* **Task to carry out**
Each record should be returned exactly as it is written.

+ + + + + + +

Relaxed structures: TaSiC2

One point defect at a time was put into TaSiC2: C vacancy (site 3 of 8); C vacancy (site 6 of 8). The perfect cell has 48 atoms. Its lattice was held, and the atoms relaxed.

TaSiC2 (R3m), relaxed in r2SCAN:
{"group": "R3m", "cell": {"a": 3.213, "c": 65.776}, "sites": [["C", "3a", 0, 0, 0.0951], ["C", "3a", 0, 0, 0.2618], ["C", "3a", 0, 0, 0.3452], ["C", "3a", 0, 0, 0.4662], ["C", "3a", 0, 0, 0.5483], ["C", "3a", 0, 0, 0.7241], ["C", "3a", 0, 0, 0.8446], ["C", "3a", 0, 0, 0.9663], ["Si", "3a", 0, 0, 0.1242], ["Si", "3a", 0, 0, 0.2911], ["Si", "3a", 0, 0, 0.7528], ["Si", "3a", 0, 0, 0.8746], ["Ta", "3a", 0, 0, 0.3767], ["Ta", "3a", 0, 0, 0.4988], ["Ta", "3a", 0, 0, 0.5819], ["Ta", "3a", 0, 0, 0.9993]]}

TaSiC2 (R3m), relaxed in PBEsol:
{"group": "R3m", "cell": {"a": 3.199, "c": 65.729}, "sites": [["C", "3a", 0, 0, 0.0338], ["C", "3a", 0, 0, 0.1553], ["C", "3a", 0, 0, 0.276], ["C", "3a", 0, 0, 0.4515], ["C", "3a", 0, 0, 0.5338], ["C", "3a", 0, 0, 0.6547], ["C", "3a", 0, 0, 0.7382], ["C", "3a", 0, 0, 0.9049], ["Si", "3a", 0, 0, 0.1254], ["Si", "3a", 0, 0, 0.2472], ["Si", "3a", 0, 0, 0.7087], ["Si", "3a", 0, 0, 0.8758], ["Ta", "3a", 0, 0, 0.0009], ["Ta", "3a", 0, 0, 0.4182], ["Ta", "3a", 0, 0, 0.5014], ["Ta", "3a", 0, 0, 0.6233]]}

A neutral C vacancy (site 3 of 8) in TaSiC2 (R3m), 48-atom cell, relaxed in r2SCAN:
47
Lattice="-4.8197 2.7826 0 -4.8197 -2.7826 0 1.6066 0.9275 21.9253" pbc="T T T"
C -4.813 -0.934 0.744
C -1.609 -0.918 0.744
C -3.224 1.849 0.742
Ta -4.848 -0.909 2.808
Ta -6.425 1.821 2.808
Ta -3.181 1.874 2.807
C -3.229 -1.844 3.741
C -4.799 0.939 3.74
C -1.605 0.908 3.741
Si -3.336 -1.784 5.555
Si -1.606 0.786 5.555
Si -4.698 0.998 5.554
C -3.213 0 6.24
C 0.001 0 6.24
Si -3.213 0 8.141
Si 0 0 8.141
C -4.775 -0.953 8.718
C -1.607 -0.876 8.718
C -3.257 1.83 8.718
Si -6.426 0 8.756
Ta -4.858 -0.904 10.901
Ta -6.425 1.81 10.901
Ta -3.176 1.876 10.901
C -3.228 -1.847 11.746
C -4.805 0.936 11.749
C -1.607 0.91 11.746
Si -3.219 -1.852 13.695
Si -4.814 0.931 13.706
Si -1.607 0.921 13.695
C -4.823 -0.928 14.174
C -6.428 1.853 14.174
C -3.209 1.858 14.174
Ta -4.82 -0.919 16.358
Ta -6.419 1.85 16.358
Ta -3.22 1.851 16.358
C -6.433 -0.004 17.223
C -3.206 -0.004 17.222
C 0 0.008 17.222
Si -6.425 0.001 19.145
Si -3.215 0.001 19.144
Si -4.82 2.781 19.144
C -3.213 -1.855 19.688
C -4.82 0.928 19.697
C -1.607 0.927 19.688
Ta -3.215 -1.856 21.85
Ta -4.821 0.927 21.877
Ta -1.608 0.926 21.85

A neutral C vacancy (site 3 of 8) in TaSiC2 (R3m), 48-atom cell, relaxed in PBEsol:
47
Lattice="-4.7986 2.7705 0 -4.7986 -2.7705 0 1.5996 0.9235 21.9098" pbc="T T T"
C -3.218 1.836 0.747
C -4.789 -0.934 0.752
C -1.604 -0.91 0.752
Ta -4.82 -0.907 2.805
Ta -6.395 1.821 2.805
Ta -3.17 1.864 2.802
C -3.208 -1.838 3.737
C -4.78 0.934 3.735
C -1.597 0.911 3.737
Si -3.305 -1.785 5.557
Si -1.599 0.801 5.557
Si -4.694 0.984 5.556
C -3.199 0.001 6.235
C 0.001 0 6.235
Si -3.2 0 8.135
Si 0 0 8.135
C -4.756 -0.949 8.708
C -1.6 -0.874 8.708
Si -6.399 0 8.736
C -3.243 1.822 8.709
Ta -4.831 -0.904 10.883
Ta -6.398 1.81 10.883
Ta -3.168 1.865 10.883
C -3.213 -1.839 11.74
C -4.785 0.931 11.741
C -1.599 0.907 11.74
Si -3.204 -1.844 13.685
Si -4.793 0.927 13.689
Si -1.6 0.917 13.685
C -4.801 -0.922 14.174
C -6.398 1.844 14.174
C -3.196 1.849 14.174
Ta -4.798 -0.926 16.344
Ta -1.601 -0.922 16.344
Ta -3.197 1.848 16.344
C -6.396 0.001 17.209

+ + + + + + +

* **Answer area**
Relaxed structures: TaSiC2

One point defect at a time was put into TaSiC2: C vacancy (site 3 of 8); C vacancy (site 6 of 8). The perfect cell has 48 atoms. Its lattice was held, and the atoms relaxed.

TaSiC2 (R3m), relaxed in r2SCAN:
{"group": "R3m", "cell": {"a": 3.213, "c": 65.776}, "sites": [["C", "3a", 0, 0, 0.0951], ["C", "3a", 0, 0, 0.2618], ["C", "3a", 0, 0, 0.3452], ["C", "3a", 0, 0, 0.4662], ["C", "3a", 0, 0, 0.5483], ["C", "3a", 0, 0, 0.7241], ["C", "3a", 0, 0, 0.8446], ["C", "3a", 0, 0, 0.9663], ["Si", "3a", 0, 0, 0.1242], ["Si", "3a", 0, 0, 0.2911], ["Si", "3a", 0, 0, 0.7528], ["Si", "3a", 0, 0, 0.8746], ["Ta", "3a", 0, 0, 0.3767], ["Ta", "3a", 0, 0, 0.4988], ["Ta", "3a", 0, 0, 0.5819], ["Ta", "3a", 0, 0, 0.9993]]}

TaSiC2 (R3m), relaxed in PBEsol:
{"group": "R3m", "cell": {"a": 3.199, "c": 65.729}, "sites": [["C", "3a", 0, 0, 0.0338], ["C", "3a", 0, 0, 0.1553], ["C", "3a", 0, 0, 0.276], ["C", "3a", 0, 0, 0.4515], ["C", "3a", 0, 0, 0.5338], ["C", "3a", 0, 0, 0.6547], ["C", "3a", 0, 0, 0.7382], ["C", "3a", 0, 0, 0.9049], ["Si", "3a", 0, 0, 0.1254], ["Si", "3a", 0, 0, 0.2472], ["Si", "3a", 0, 0, 0.7087], ["Si", "3a", 0, 0, 0.8758], ["Ta", "3a", 0, 0, 0.0009], ["Ta", "3a", 0, 0, 0.4182], ["Ta", "3a", 0, 0, 0.5014], ["Ta", "3a", 0, 0, 0.6233]]}

A neutral C vacancy (site 3 of 8) in TaSiC2 (R3m), 48-atom cell, relaxed in r2SCAN:
47
Lattice="-4.8197 2.7826 0 -4.8197 -2.7826 0 1.6066 0.9275 21.9253" pbc="T T T"
C -4.813 -0.934 0.744
C -1.609 -0.918 0.744
C -3.224 1.849 0.742
Ta -4.848 -0.909 2.808
Ta -6.425 1.821 2.808
Ta -3.181 1.874 2.807
C -3.229 -1.844 3.741
C -4.799 0.939 3.74
C -1.605 0.908 3.741
Si -3.336 -1.784 5.555
Si -1.606 0.786 5.555
Si -4.698 0.998 5.554
C -3.213 0 6.24
C 0.001 0 6.24
Si -3.213 0 8.141
Si 0 0 8.141
C -4.775 -0.953 8.718
C -1.607 -0.876 8.718
C -3.257 1.83 8.718
Si -6.426 0 8.756
Ta -4.858 -0.904 10.901
Ta -6.425 1.81 10.901
Ta -3.176 1.876 10.901
C -3.228 -1.847 11.746
C -4.805 0.936 11.749
C -1.607 0.91 11.746
Si -3.219 -1.852 13.695
Si -4.814 0.931 13.706
Si -1.607 0.921 13.695
C -4.823 -0.928 14.174
C -6.428 1.853 14.174
C -3.209 1.858 14.174
Ta -4.82 -0.919 16.358
Ta -6.419 1.85 16.358
Ta -3.22 1.851 16.358
C -6.433 -0.004 17.223
C -3.206 -0.004 17.222
C 0 0.008 17.222
Si -6.425 0.001 19.145
Si -3.215 0.001 19.144
Si -4.82 2.781 19.144
C -3.213 -1.855 19.688
C -4.82 0.928 19.697
C -1.607 0.927 19.688
Ta -3.215 -1.856 21.85
Ta -4.821 0.927 21.877
Ta -1.608 0.926 21.85

A neutral C vacancy (site 3 of 8) in TaSiC2 (R3m), 48-atom cell, relaxed in PBEsol:
47
Lattice="-4.7986 2.7705 0 -4.7986 -2.7705 0 1.5996 0.9235 21.9098" pbc="T T T"
C -3.218 1.836 0.747
C -4.789 -0.934 0.752
C -1.604 -0.91 0.752
Ta -4.82 -0.907 2.805
Ta -6.395 1.821 2.805
Ta -3.17 1.864 2.802
C -3.208 -1.838 3.737
C -4.78 0.934 3.735
C -1.597 0.911 3.737
Si -3.305 -1.785 5.557
Si -1.599 0.801 5.557
Si -4.694 0.984 5.556
C -3.199 0.001 6.235
C 0.001 0 6.235
Si -3.2 0 8.135
Si 0 0 8.135
C -4.756 -0.949 8.708
C -1.6 -0.874 8.708
Si -6.399 0 8.736
C -3.243 1.822 8.709
Ta -4.831 -0.904 10.883
Ta -6.398 1.81 10.883
Ta -3.168 1.865 10.883
C -3.213 -1.839 11.74
C -4.785 0.931 11.741
C -1.599 0.907 11.74
Si -3.204 -1.844 13.685
Si -4.793 0.927 13.689
Si -1.6 0.917 13.685
C -4.801 -0.922 14.174
C -6.398 1.844 14.174
C -3.196 1.849 14.174
Ta -4.798 -0.926 16.344
Ta -1.601 -0.922 16.344
Ta -3.197 1.848 16.344
C -6.396 0.001 17.209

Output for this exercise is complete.